- From: Matt Timmermans <mtimmerm@opentext.com>
- Date: Wed, 11 Oct 2000 18:37:44 -0400
- To: "'C. M. Sperberg-McQueen'" <cmsmcq@acm.org>, "'Henry S. Thompson'" <ht@cogsci.ed.ac.uk>
- Cc: "'Don Brutzman'" <brutzman@nps.navy.mil>, "'Frank Olken'" <olken@lbl.gov>, "'Joe D Willliams'" <JOEDWIL@earthlink.net>, "'Robert Miller'" <Robert.Miller@gxs.ge.com>, "'Jane Hunter'" <jane@dstc.edu.au>, "'X3D Contributors'" <x3d-contributors@web3d.org>, "'mpeg7-ddl'" <mpeg7-ddl@darmstadt.gmd.de>, <www-xml-schema-comments@w3.org>, <w3c-xml-schema-ig@w3.org>, <fallside@us.ibm.com>
I got this 3 times, so perhaps it's directed to too many lists, and I apologize to people who get this 3 times or more.

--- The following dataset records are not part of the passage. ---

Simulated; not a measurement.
{"molecule": "BH(NMe2)", "what": "The cross section and rate for the ionisation of (dimethylamido)hydridoboron by electrons, with its polarisability, in the gas", "formula": "C2H7BN", "ligands": {"NMe2": "dimethylamido"}, "about": "Each species is calculated as one molecule in vacuum, in its lowest form found. Molecules are chosen to fill series, and some have never been made.", "series": ["The ions of MH(NMe2), in the gas", "The ions of B(NMe2)X, in the gas", "The ions of BHX, in the gas", "The ions of BHₙ(NMe2), in the gas", "The ions of BH₂₋ₙ(NMe2)ₙ, in the gas", "The ions of BH(NMe2)ₙ, in the gas"], "method": {"structure": "The lowest form found of the neutral, a doublet, from starts that the learned potential OrbMol-v2 proposed. It was relaxed in ωB97X-D3(BJ), in PySCF.", "cross_section": "The binary-encounter-Bethe (BEB) model of Kim and Rudd (Phys. Rev. A 50, 3954), a formula with no fitted constant, on the binding and kinetic energies of Hartree–Fock orbitals from PySCF 2.15.1. Those are in def2-TZVP. The highest level is moved to ωB97M-V's vertical ionisation energy, and the others keep Hartree–Fock's, which are often too deep. The rates depend strongly on those levels, so they're rougher than the peak. It's the total over all the ions that a collision gives, but leaves out excitation followed by autoionisation.", "dipole_and_polarisability": "ωB97M-V without its VV10 term, in PySCF, with all electrons in x2c-TZVPPall and diffuse functions. The polarisability is the electronic part alone, from the dipole in small static fields."}, "checks_against_measurements": ["On 21 measured peak cross sections of main-group molecules (organics, etchants and a few radicals), BEB is off by a mean of 1.41 Å² (15.7%), which passes the limit of 20% that was set beforehand, as do its trends. It had no case like this one, so this counts as unchecked.", "The rates, and the cross sections away from the peak, aren't checked.", "On 16 measured polarisabilities (of hydrides, halides, three metallocenes and OsO4), ωB97M-V is off by a mean of 0.31 Å³ (3.6%), which passes the limit of 6% that was set beforehand, as do its trends. It had no case like this one, so this counts as unchecked."], "vertical_ionisation_energy_eV": {"ωB97M-V": 7.43, "PBE0-D3(BJ)": 7.65, "r²SCAN-D4": 7.72, "B2GP-PLYP-D3(BJ)": 7.51, "CCSD(T)": 7.52}, "Hartree–Fock_orbitals_[binding_eV,kinetic_eV,electrons]": [[8.6, 24.3, 1, "moved to the ionisation energy"], [10.5, 37.1, 1], [10.7, 39.3, 1], [13.8, 29.2, 1], [14.3, 33.3, 3], [15.1, 28.3, 3], [15.6, 26.7, 1], [17.0, 33.1, 2], [17.3, 26.5, 2], [18.9, 34.3, 2], [24.1, 40.1, 2], [26.3, 37.1, 2], [33.2, 48.4, 2], [206.5, 296.7, 2], [306.3, 435.9, 4], [423.6, 601.8, 2]], "BEB_cross_section_Å²": {"8 eV": 0.0908, "10 eV": 0.415, "12 eV": 0.84, "15 eV": 1.56, "20 eV": 3.57, "30 eV": 6.72, "50 eV": 9.35, "70 eV": 9.9, "100 eV": 9.61, "200 eV": 7.59, "500 eV": 4.44, "1000 eV": 2.69}, "its_peak": {"eV": 74, "Å²": 9.9}, "BEB_rate_coefficient_for_Maxwellian_electrons_m³_per_s": {"kT = 2 eV": {"value": 4.9e-16, "with_the_methods'_highest_and_lowest_ionisation_energies": [4.2e-16, 4.9e-16]}, "kT = 3 eV": {"value": 2.8e-15, "with_the_methods'_highest_and_lowest_ionisation_energies": [2.5e-15, 2.8e-15]}, "kT = 5 eV": {"value": 1.5e-14, "with_the_methods'_highest_and_lowest_ionisation_energies": [1.4e-14, 1.5e-14]}, "kT = 10 eV": {"value": 7e-14, "with_the_methods'_highest_and_lowest_ionisation_energies": [6.8e-14, 7e-14]}}, "in_ωB97M-V": {"dipole_moment_D": 2.4, "mean_polarisability_Å³": 8.18}, "atoms_in_ωB97X-D3(BJ)_Å": "B 0.000 0.000 0.000; H -0.033 0.916 -0.772; C -1.088 -1.645 -1.531; N -0.476 -1.265 -0.261; C -0.421 -2.358 0.700; H -0.523 -2.459 -2.000; H -2.116 -1.989 -1.374; H -1.100 -0.790 -2.204; H 0.164 -3.193 0.298; H -1.429 -2.723 0.924; H 0.044 -2.009 1.621", "run_times": ["ωB97X-D3(BJ) relaxations of a neutral species, with its vibrations, and its single points in four functionals and with spin–orbit coupling, and its ions at that structure, its Hartree–Fock orbitals and its dipole in small fields, in PySCF (11 atoms): 838 s on 4 vCPUs (AMD EPYC)."]}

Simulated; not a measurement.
{"formula": "NbV3Se2S6", "space_group": "Pmm2", "property": "orbital make-up of the electronic states", "method": {"name": "r²SCAN+rVV10, with Löwdin's projections of the states", "program": "our DFT code", "known_error": "In our tests on 61 crystals, our DFT code and VASP agreed within 0.05 eV on a centre and 1 point on a share nine times in ten, but another choice of orbitals often changes a share by 10 to 60% of itself, and typically moves a centre by 0.1 eV, or by 0.3 for an early metal's d and 0.7 for a metal's p."}, "notes": ["Our DFT code projects the states on free atoms' orbitals, made orthogonal by Löwdin's method, and our own script averages over energy, so counts and shares are approximate.", "A shell's centre is the mean energy of the middle 80% of its filled states, over all its element's atoms, and its marks are the means around their 10% and 90% points. Its count includes its share of the bonds, so a formally empty shell has one too.", "Energies are from the Fermi level, and states are counted down to −17 eV. A shell may have gaps between its marks, so its centre is a mean and needn't be a level. Weight in a distant band can pull a mark far out, and the centre too.", "Densities of states are of both spins, and are converged to about 5%, except beside narrow peaks and in dips. Those at the Fermi level are averaged over about 0.1 eV, so beside a steep edge they take in its tail.", "The rest of the states lies in shells that aren't named, such as most elements' outer s, or in no orbital, as between the atoms. Most metals' empty p shells aren't projected on, so their neighbours' counts and shares take in part of that weight.", "These states are calculated without spin–orbit coupling, which would split Se 4p.", "The remaining notes are on the crystal's structure and ground state.", "r²SCAN+rVV10 can give a metal moments that are too large, or that the real one lacks, and can choose the wrong order."], "caution": "The crystal's structure or ground state is in some doubt; see the notes after the results.", "structure": {"cell": {"a": 3.264, "b": 12.424, "c": 5.642}, "sites": [["Nb", "1a", 0, 0, 0], ["V", "1b", 0, 0.5, 0.3429], ["V", "1c", 0.5, 0, 0.4992], ["V", "1d", 0.5, 0.5, 0.8271], ["Se", "2g", 0, 0.3723, 0.0021], ["S", "2g", 0, 0.1213, 0.3411], ["S", "2h", 0.5, 0.1247, 0.8239], ["S", "2h", 0.5, 0.3815, 0.5014]], "relaxed_in": "r²SCAN+rVV10", "starting_structure": "a calculated one, made by putting other elements into a structure from the Materials Project or the Crystallography Open Database and relaxing it with the learned potential PET-OMat"}, "values": {"filled_shells": {"Nb 4d": {"electrons_per_atom": 4.0, "centre_eV": null, "lower_mark_eV": null, "upper_mark_eV": -1.1}, "V 3d": {"electrons_per_atom": 3.8, "centre_eV": -2.43, "lower_mark_eV": -6.2, "upper_mark_eV": -0.7}, "Se 4p": {"electrons_per_atom": 4.3, "centre_eV": -2.93, "lower_mark_eV": -5.2, "upper_mark_eV": -1.1}, "S 3p": {"electrons_per_atom": 4.4, "centre_eV": -3.29, "lower_mark_eV": -5.4, "upper_mark_eV": -1.4}}, "states_at_the_fermi_level_per_eV_per_atom": 0.12, "mean_states_per_eV_per_atom_in_ranges_from_the_fermi_level": {"−1.5 to 0 eV": 0.56, "−0.3 to 0 eV": 0.077, "0 to 0.3 eV": 0.26, "0 to 1.5 eV": 0.46}, "shares_at_the_fermi_level_percent": {"Nb 4d": 38, "V 3d": 34, "S 3p": 20, "Se 4p": 2, "the rest": 7}, "states_at_the_fermi_level_per_eV_per_atom_of_its_element": {"Nb 4d": 0.53, "V 3d": 0.16, "Se 4p": 0.012, "S 3p": 0.046}}, "ground_state": {"method": "r²SCAN+rVV10", "program": "our DFT code", "energy_above_hull_meV_per_atom": 57, "magnetic_order": "ferrimagnetic", "kind_of_order_is_decided_in_this_method": false}, "notes_on_the_results": {"notes": ["Part of Nb 4d lies far down, among the s bands, which pull its lower mark down to −10.0 eV, and can pull its centre too, which comes out at −3.81 eV, so neither is given as a value.", "Within 1.5 eV of the Fermi level the density of states, per eV and atom and averaged over about 0.1 eV, is highest (1.18) at −1.45 eV. Within 1.5 eV of the Fermi level it is lowest (0.075) at −0.10 eV.", "The remaining notes are on the crystal's structure and ground state.", "The magnetic order is undecided, since the lowest states are too close to rank with confidence.", "The ground state's bands, in r²SCAN+rVV10, touch or overlap only slightly, and that functional can close a real gap."]}, "run_times": {"this_property": ["Our DFT code, r²SCAN+rVV10 single point with density of states (12 atoms, 231 k-points, 1,440-point k-mesh for the density of states, spin-polarised): 2.1 min on 16 vCPUs (AMD EPYC)."]}}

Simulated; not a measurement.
{"material": "amorphous Ga₁₁Sb₁₁Se₅₆.₉Te₂₁.₁", "family": "chalcogenide glasses", "design": {"Ge": 0, "As": 0, "Sb": 11, "Si": 0, "Ga": 11, "chalcogens": {"Se": 73, "Te": 27}}, "nominal_atomic_percent": {"Ga": 11, "Sb": 11, "Se": 56.94, "Te": 21.06}, "method": "One small cell of this glass, which a learned potential quenched from the melt. r²SCAN-D3 in the DFT code relaxed the atoms without spin, in a cell whose volume the potential had set, and HSE06 was run on the result. A gap lies between a cell's highest filled and lowest empty levels at Γ. The gap without tail states leaves about four orbitals per hundred atoms out of each band. The formation energy is from the elements' crystals, with no correction. The quench is many orders of magnitude faster than any real melt's, and the glass has no hydrogen or pores, so a deposited film may be denser or lighter. This composition may crystallise or unmix when it is really melted. In tests r²SCAN-D3 lowered the potential's resting cells by 20 to 75 meV/atom, so the potential's structures are approximate. No glass with Sb and without Ge was compared with measurements. In such selenides this potential has given Sb four Se at 2.72 Å, where measured Ge–Ga–Sb–Se glasses have three at 2.58 Å, so this network may be its artefact.", "check_against_measurements": "None of these values has been checked against measurements.", "atoms_in_the_cell": {"Ga": 9, "Sb": 9, "Se": 46, "Te": 17}, "shows_crystalline_order": false, "formation_energy_ev_per_atom": -0.171, "relaxation": {"converged": true, "steps": 30, "energy_change_ev": -4.72, "largest_force_left_ev_per_angstrom": 0.035}, "structure_from_the_learned_potential": {"cubic_cell_side_angstrom": 13.563, "positions_angstrom": {"Ga": [[5.292, 4.492, 1.816], [10.106, 2.942, 7.417], [2.367, 1.268, 8.556], [1.99, 12.298, 2.159], [2.413, 0.899, 4.897], [12.986, 13.436, 7.225], [12.958, 3.377, 4.954], [9.37, 13.496, 7.242], [0.895, 2.235, 1.797]], "Sb": [[3.616, 10.663, 13.275], [8.706, 5.26, 2.717], [7.157, 10.78, 4.732], [6.278, 0.762, 1.183], [12.262, 12.588, 13.126], [12.494, 6.826, 7.872], [8.134, 1.592, 4.363], [0.759, 6.62, 4.366], [13.289, 2.132, 11.387]], "Se": [[3.077, 5.557, 1.872], [5.644, 3.591, 4.054], [9.853, 13.254, 4.901], [11.304, 10.197, 3.201], [2.254, 10.551, 10.932], [9.501, 10.173, 13.448], [3.418, 13.171, 0.391], [12.008, 11.321, 6.502], [3.773, 1.741, 6.675], [5.215, 2.871, 0.053], [0.601, 8.778, 8.441], [12.838, 5.748, 10.583], [12.202, 7.679, 5.326], [10.567, 8.443, 8.637], [1.403, 12.681, 8.253], [6.822, 6.258, 1.323], [9.925, 4.876, 8.798], [3.764, 0.961, 10.563], [12.992, 3.948, 2.615], [8.659, 11.524, 8.384], [7.564, 5.199, 8.596], [2.901, 2.322, 3.064], [11.787, 6.99, 0.584], [0.537, 13.242, 11.375], [10.482, 11.22, 11.59], [2.843, 12.192, 4.362], [5.359, 10.51, 6.61], [5.443, 9.473, 3.226], [13.463, 0.003, 2.018], [7.253, 5.12, 4.904], [0.914, 4.755, 6.197], [8.999, 7.418, 11.999], [8.607, 1.87, 1.698], [7.029, 13.117, 12.458], [0.858, 3.051, 9.021], [7.868, 1.863, 7.238], [7.351, 7.554, 8.442], [13.499, 1.0, 5.161], [8.477, 8.496, 5.36], [10.612, 3.678, 5.225], [11.231, 0.992, 8.518], [11.083, 1.296, 12.912], [2.366, 8.375, 5.512], [1.735, 10.039, 1.342], [6.106, 13.529, 4.096], [1.483, 2.902, 13.096]], "Te": [[4.36, 5.174, 7.39], [10.988, 4.556, 0.144], [8.729, 4.874, 12.109], [6.334, 10.384, 1.05], [6.177, 12.068, 8.414], [4.148, 5.065, 11.474], [5.646, 2.461, 9.815], [12.985, 7.762, 12.031], [2.771, 6.393, 9.337], [9.948, 11.814, 1.869], [7.928, 1.491, 11.141], [9.488, 8.104, 3.084], [4.548, 7.113, 5.4], [12.179, 10.365, 8.849], [6.795, 8.215, 10.844], [3.188, 6.925, 13.322], [3.879, 9.088, 9.621]]}}, "structure_relaxed_by_dft": {"cubic_cell_side_angstrom": 13.563, "positions_angstrom": {"Ga": [[5.067, 4.878, 1.605], [9.804, 2.721, 7.697], [2.415, 1.023, 8.594], [1.782, 12.249, 2.138], [2.246, 0.844, 4.88], [12.908, 13.409, 7.17], [12.708, 3.361, 5.298], [9.401, 13.129, 7.163], [0.724, 2.053, 1.608]], "Sb": [[3.714, 10.686, 13.395], [8.888, 4.598, 2.902], [7.288, 10.458, 4.533], [5.822, 1.048, 1.441], [11.422, 13.317, 13.231], [12.718, 6.858, 8.084], [7.849, 1.475, 4.511], [0.509, 6.483, 4.36], [13.481, 1.985, 11.386]], "Se": [[3.44, 6.634, 1.77], [5.198, 3.641, 3.677], [9.927, 13.467, 4.78], [11.373, 10.154, 3.344], [2.807, 10.862, 10.917], [9.562, 9.944, 0.364], [3.434, 13.175, 0.554], [11.767, 11.295, 6.674], [3.619, 1.649, 6.656], [4.746, 3.306, 13.42], [0.871, 8.785, 8.627], [13.09, 5.795, 11.197], [12.184, 7.68, 5.652], [10.832, 8.491, 8.963], [1.274, 12.521, 8.205], [7.279, 6.029, 1.272], [9.441, 4.277, 9.507], [3.997, 0.625, 10.427], [12.542, 3.479, 2.622], [8.283, 11.237, 8.09], [7.451, 5.179, 8.443], [2.686, 2.19, 2.927], [12.867, 7.418, 1.164], [13.395, 13.001, 11.535], [10.715, 10.923, 12.115], [2.329, 12.081, 4.399], [5.26, 10.05, 6.167], [5.994, 9.26, 2.572], [13.2, 13.455, 1.836], [7.003, 4.818, 4.688], [1.003, 4.594, 6.074], [9.273, 7.191, 11.884], [8.525, 2.25, 1.798], [7.051, 13.342, 12.922], [0.751, 2.792, 9.135], [7.741, 1.439, 7.349], [7.679, 7.499, 8.472], [13.318, 1.049, 5.14], [8.543, 8.214, 5.209], [10.462, 3.963, 5.753], [11.071, 0.777, 8.511], [11.119, 2.433, 12.133], [2.132, 8.331, 5.19], [1.604, 10.052, 1.117], [6.096, 13.24, 3.673], [1.534, 2.892, 13.079]], "Te": [[4.372, 5.578, 7.101], [11.75, 5.231, 0.855], [8.31, 4.986, 12.649], [6.742, 10.187, 0.3], [5.907, 12.052, 7.659], [4.43, 4.721, 11.264], [5.532, 2.534, 9.809], [0.451, 7.731, 12.259], [3.164, 6.996, 9.121], [9.659, 11.786, 2.359], [7.824, 1.655, 11.385], [9.846, 8.103, 3.068], [4.319, 7.187, 4.752], [12.426, 10.478, 9.002], [7.168, 8.308, 10.889], [3.293, 7.244, 12.767], [4.422, 9.78, 9.296]]}}, "run_times": ["a learned potential's quench at 0.5 K/ps in LAMMPS, 4 melts to a run, 4 runs (399 to 400 atoms): 5,926 to 6,782 s each on 4 vCPUs (AMD EPYC).", "a learned potential's quench of 6 small cells in LAMMPS (81 atoms): 257 s on 4 vCPUs (AMD EPYC).", "r²SCAN-D3 relaxation, 6 runs (81 to 82 atoms): 234 to 875 s each on 16 vCPUs (AMD EPYC, Intel Xeon).", "r²SCAN-D3 single point, 6 runs (81 to 82 atoms): 20 to 32 s each on 16 vCPUs (AMD EPYC, Intel Xeon).", "HSE06 single point, 6 runs (81 to 82 atoms): 55 to 73 s each on 16 vCPUs (AMD EPYC, Intel Xeon)."]}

In any case, the discrepancy is with how you generated your numbers. In Henry's case: > > wc raw64k > > 614400 614400 2457600 raw64k > > wc cooked64k > > 614400 614400 6758400 cooked64k > > > >So a factor of 2.75 larger as is > > > > gzip -c raw64k | wc > > 0 3 7218 > > gzip -c cooked64k | wc > > 0 3 23014 we see incredible compression ratios, suggesting that is numbers were all the same (probably all 0), or at least have _very_ little variation. The tagging still compresses reasonably well, though. 23014-7218 = 15796 bytes to represent all 614400 tags -- about 0.025 bytes/tag_pair. Again, this is possible due to the incredible uniformity in the file. Michael's stats are more realistic: > RAW > Size of matrix Untagged Tagged Ratio tagged/untagged > 1000 by 1000 6,887,949 19,902,978 2.889 > COMPRESSED > 1000 by 1000 2,771,874 3,236,422 1.167 Micheal's numbers are random, and can only be compressed because they don't use the entire 8-bit character set. The result is closer to typical for numeric data -- about 2.6 bits/symbol. Real numeric data will often compress to about 2 bits/symbol. And here we see about 0.46 bytes/tag_pair spent in the compressed file. It's a lot more than in Henry's, but still pretty reasonable. Henry did so much better only because of the way gzip works by looking for repeated strings. Micheal's tags repeat, but entire Henry's file has very large repeating sections. Michael has to spend the extra bits to indicate where the tags go. In actual practice, for uniform coding of integer arrays and matrices, you can probably expect to spend about 0.2 bytes/tag_pair, if you're careful to tag every integer in exactly the same way. Micheal appears to use more only because, as he said, his tagging also indicates row boundaries, while the raw markup did not.
Received on Wednesday, 11 October 2000 18:39:13 UTC